Obama called Geithner, who is due to leave by the end of January, one of "our finest Secretaries of the Treasury" and praised Lew for his budget-balancing abilities during the Clinton administration.
"These are two outstanding public servants," Obama said.
While calling it "bittersweet" to lose his chief of staff, the president joked he nearly rescinded Lew's nomination after learning of his now-famous indiscernable signature that's made the rounds in the press.
Lew later joked that he discovered yesterday that he and Geithner "share a common challenge with penmanship."
Before taking on the chief of staff job, Lew, 57, served as the White House budget director, was twice the director of the Office of Management and Budget, and also worked as an aide to late House Speaker Tip O’Neill.
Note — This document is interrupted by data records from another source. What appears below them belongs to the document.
Within r2SCAN, Ca2 F2 S1 (P-3m1) (at 300 K) is found to have a median free path (heat carriers) of 13 nm, a median speed (heat carriers) of 3.5 km/s and a median lifetime (heat carriers) of 3.4 ps.

Bi6 O16 P2 Zr1 (C2) was studied in HSE06, where its electronic permittivity equals 4.45, its refractive index equals 2.11, its birefringence equals 0.119, its reflectance below the gap equals 0.127 and its electronic polarisability equals 45.6 Å³ per formula unit.

olivine-type NaGdGeO4 was studied in r2SCAN and HSE06, where its electronic permittivity equals 3.00, its ionic permittivity equals 5.74, its refractive index equals 1.73, its birefringence equals 0.045, its reflectance below the gap equals 0.072 and its electronic polarisability equals 9.52 Å³ per formula unit.

AgRhS2 (P21/m) was studied in r2SCAN, where its rms displacement along one axis at 0 K (Ag) equals 0.054 Å, its rms displacement along one axis at 0 K (Rh) equals 0.032 Å and its rms displacement along one axis at 0 K (S) equals 0.044 Å.

Within r2SCAN, Mg2 N3 Ta1 (Cmc21) is found to have a powder d of 4.00 pm/V, a largest d with pump and harmonic polarised alike of 8.37 pm/V and a Miller ratio of 0.068 pm/V.

Within r2SCAN, Ba1 O7 U2 (I41/amd) is found to have a nearest neighbours (U–O) of 1.87 Å and a nearest neighbours (Ba–O) of 2.89 Å.

Y2(CO3)2(C2O4)·2H2O (Cmcm) was studied in r2SCAN+rVV10, where its largest Pockels coefficient equals 0.00 pm/V, its largest n3r equals 0.00 pm/V and its largest n3r over the permittivity along the field equals 0.00 pm/V.

InSbSe (Pm) (at 300 K) was studied in r2SCAN+rVV10, where its median speed (heat carriers along the best direction) equals 1.2 km/s and its median lifetime (heat carriers along the best direction) equals 26 ps.

Holes in M'-YTaO4 (P2/c) was studied in r2SCAN + spin-orbit coupling, where its Seebeck coefficient at 900 K (doping 1e+18 per cm³) equals 815 μV/K, its Seebeck coefficient at 900 K (doping 1e+19 per cm³) equals 616 μV/K, its Seebeck coefficient at 900 K (doping 1e+20 per cm³) equals 420 μV/K and its Seebeck coefficient at 900 K (doping 1e+21 per cm³) equals 237 μV/K.

Conduction electrons in C8H8Cl2N4Zn (Ccce) was studied in HSE06 + spin-orbit coupling, where its Seebeck coefficient at 300 K (doping 1e+18 per cm³) equals -643 μV/K, its Seebeck coefficient at 300 K (doping 1e+19 per cm³) equals -445 μV/K, its Seebeck coefficient at 300 K (doping 1e+20 per cm³) equals -252 μV/K and its Seebeck coefficient at 300 K (doping 1e+21 per cm³) equals -90 μV/K.

Within r2SCAN, the XPS O 1s signal of YAP (YAlO3) (reference: IrO2, in space group 136) is found to have a binding energy from the valence band top of 528.07 eV, a binding energy shift of -1.93 eV, an initial state part of the shift of -4.05 eV and a screening part of the shift of 2.13 eV.

In the lab, ZnWO4 (P2/c) shows a thermal conductivity of 4.54 W/(m K) (along c, 300 K, steady-state longitudinal heat flow). Within r2SCAN, ZnWO4 (P2/c) (at 300 K) is found to have a lattice thermal conductivity of 4.4 W/(m K), an isotopically pure lattice thermal conductivity of 4.4 W/(m K), a lattice thermal conductivity in 100 nm grains of 3.5 W/(m K), a lattice thermal diffusivity of 1.5 mm²/s, an isochoric heat capacity of 2.83 MJ/(m³ K) and a heat capacity weighted anharmonic linewidth percent of frequency of 2.5.

ramsdellite MnO2 (Pnma) (at 600 K) was studied in r2SCAN+U, where its median speed (heat carriers along the worst direction) equals 2.8 km/s and its median lifetime (heat carriers along the worst direction) equals 12 ps.

Within r2SCAN+rVV10 and r2SCAN, ZnIn2Te2S2 (P1) is found to have a largest shear thickness coupling k2 of 2.5 %, a largest clamped film e31f of 0.23 C/m² and a largest harvesting figure of 0.52 GPa.

ordered CuAlTe1.5S0.5 (C2) was studied in r2SCAN+rVV10 and r2SCAN, where its strongest Raman line equals 226 cm-1, its strongest Raman line percent of area equals 37, its strongest Raman line efficiency equals 2100 ×10⁻⁹ per cm per sr, its total Raman efficiency equals 5700 ×10⁻⁹ per cm per sr and its mean electronic permittivity equals 8.09.

Within r2SCAN, CuTaS3 (Pnma) (at 300 K) is found to have a lattice thermal conductivity of 7.6 W/(m K), an isotopically pure lattice thermal conductivity of 7.7 W/(m K), a lattice thermal conductivity in 100 nm grains of 3.8 W/(m K), a lattice thermal diffusivity of 4.1 mm²/s, an isochoric heat capacity of 1.86 MJ/(m³ K) and a heat capacity weighted anharmonic linewidth percent of frequency of 1.8.

kukharenkoite-(La) (Ba2La(CO3)3F) was studied in r2SCAN, where its rms displacement along one axis at 298 K (Ba) equals 0.091 Å, its rms displacement along one axis at 298 K (La) equals 0.077 Å, its rms displacement along one axis at 298 K (C) equals 0.088 Å, its rms displacement along one axis at 298 K (O) equals 0.111 Å and its rms displacement along one axis at 298 K (F) equals 0.116 Å.

Within r2SCAN, YbPdIn (P-62m) is found to have a calculated band gap with spin-orbit coupling of 0.00 eV.

Conduction electrons in NASICON-type KSn2(PO4)3 was studied in r2SCAN + spin-orbit coupling, where its Seebeck coefficient at 900 K (doping 1e+18 per cm³) equals -558 μV/K, its Seebeck coefficient at 900 K (doping 1e+19 per cm³) equals -361 μV/K and its Seebeck coefficient at 900 K (doping 1e+20 per cm³) equals -175 μV/K.

Within r2SCAN, α-Dy2S3 (at 300 K) is found to have a lattice thermal conductivity of 3.5 W/(m K), an isotopically pure lattice thermal conductivity of 3.5 W/(m K), a lattice thermal conductivity in 100 nm grains of 2.5 W/(m K), a lattice thermal diffusivity of 1.9 mm²/s, an isochoric heat capacity of 1.78 MJ/(m³ K) and a heat capacity weighted anharmonic linewidth percent of frequency of 1.8.

Cu1 Mg1 O4 V1 (Cmcm) was studied in r2SCAN, where its electronic permittivity equals 5.44, its ionic permittivity equals 6.85, its refractive index equals 2.33, its birefringence equals 0.730, its reflectance below the gap equals 0.160 and its electronic polarisability equals 10.9 Å³ per formula unit.

Conduction electrons in Ag1 Cu1 In2 S4 (I-42m) was studied in HSE06 + spin-orbit coupling, where its Seebeck coefficient at 600 K (doping 1e+18 per cm³) equals -345 μV/K, its Seebeck coefficient at 600 K (doping 1e+19 per cm³) equals -164 μV/K and its Seebeck coefficient at 600 K (doping 1e+20 per cm³) equals -53 μV/K.

Within r2SCAN+U, spessartine garnet Mn3Al2Si3O12 is found to have a vibrational free energy (50 K) of 86 meV/atom, a vibrational free energy (100 K) of 85 meV/atom, a vibrational free energy (200 K) of 79 meV/atom, a vibrational free energy (298 K) of 67 meV/atom, a vibrational free energy (600 K) of -2 meV/atom and a vibrational free energy (1000 K) of -146 meV/atom.

Within r2SCAN, ordered Mg0.5Zn0.5Se (P3m1) is found to have a refractive indices for light polarised (across c) of 2.297 and a refractive indices for light polarised (along c) of 2.272.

As White House budget director, Lew clashed with Republicans during the debt ceiling fight in the summer of 2011, which may cause some GOP members of Congress to give him a hard time in his confirmation hearings, Fox News noted.
According to Bloomberg's Hans Nichols, "The next Treasury secretary will play a leading role in working with Congress to raise the government’s $16.4 trillion debt ceiling."
Candidates to take over Lew’s White House chief of staff job include Dennis McDonough, a deputy national security adviser, and Ron Klain, who has served as Vice President Joe Biden’s chief of staff, according to Bloomberg.